Fig 5: The Stribeck, Gumbel, McKee, Petroff and Hersey consensus: friction as function of viscosity-speed-load parameter [24 – 27]

A number of researchers have observed that wear (in particular abrasion) decreases with increase in sliding velocity, up to 0.3 m/s [28 - 30].  This observation is in agreement with finding that slow rotating machinery tends to exhibit self-exited vibrations often called chatter, and frequently recognized by unpleasant squeaky noise, due to onset friction induced. The cause of the vibrations is the friction force. It has been observed that friction force decreases with the increase in sliding velocity. This phenomenon takes place because, for a small amplitude, the oscillatory systems display amplification – dumping in which dumping factor is equal to the negative slope of the friction curve and thus term "negative damping" [31]. The examples of the chatter in the machine elements, given by V Castelli in Marks' Standard Handbook for Mechanical Engineers, are the "rubber stern tube ship bearings at low speed and oscillating rolling element bearings especially if they are supporting large flexible structures such as radar antennas". The amplitude of vibration increases until the nonlinear effects in the machine cause stable limit-cycle vibrations [32] , where energy transferred from the machine sustain vibration at the specific energy level [33]. It is interesting to notice that these self excited vibrations are close to the natural frequency of the system.

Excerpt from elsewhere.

Simulation summary

Within r²SCAN, cubic Ca1 Cd1 H6 Ru1 (F$\bar{4}$3m, #216) is found to have a volume of 9.5 Å³/atom. Nb2O4BrCl (Pmn21) was studied in HSE06, where its calculated band gap equals 3.09 eV. Within r²SCAN, tetragonal B1 Pr1 Pt3 (P4mm, #99) is found to have a density of 14.78 g/cm³, an energy above competing phases of -35 meV/atom and a states at Fermi level of 0.12 per eV per atom. Ti2Rh (I4/mmm) was studied in PBE, where its volume equals 15.4 Å³/atom.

Simulation summary

Hg₃CdTe₄ (space group P4̄3m), I in an interstitial position by r2SCAN+rVV10 (remark: with the framework broken) -> E_bind (single I interstitial) -1.42 eV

At higher sliding or rolling speeds, negative slope of the friction force decreases in absolute values reaching zero or even positive slope, that cannot supply energy to cause chatter (i.e. damping is zero or positive) [31 - 34].  This is in good agreement with findings that at higher sliding velocities, friction generated heat may cause significant increase in friction between unlubricated surfaces.
Further feature distinguishing slow and faster rotors is related to fact that accelerometers sensitivity is linearly increasing with increasing rotational speed, while vibration sensors based on velocity or displacement amplitude show better sensitivity at lower frequencies.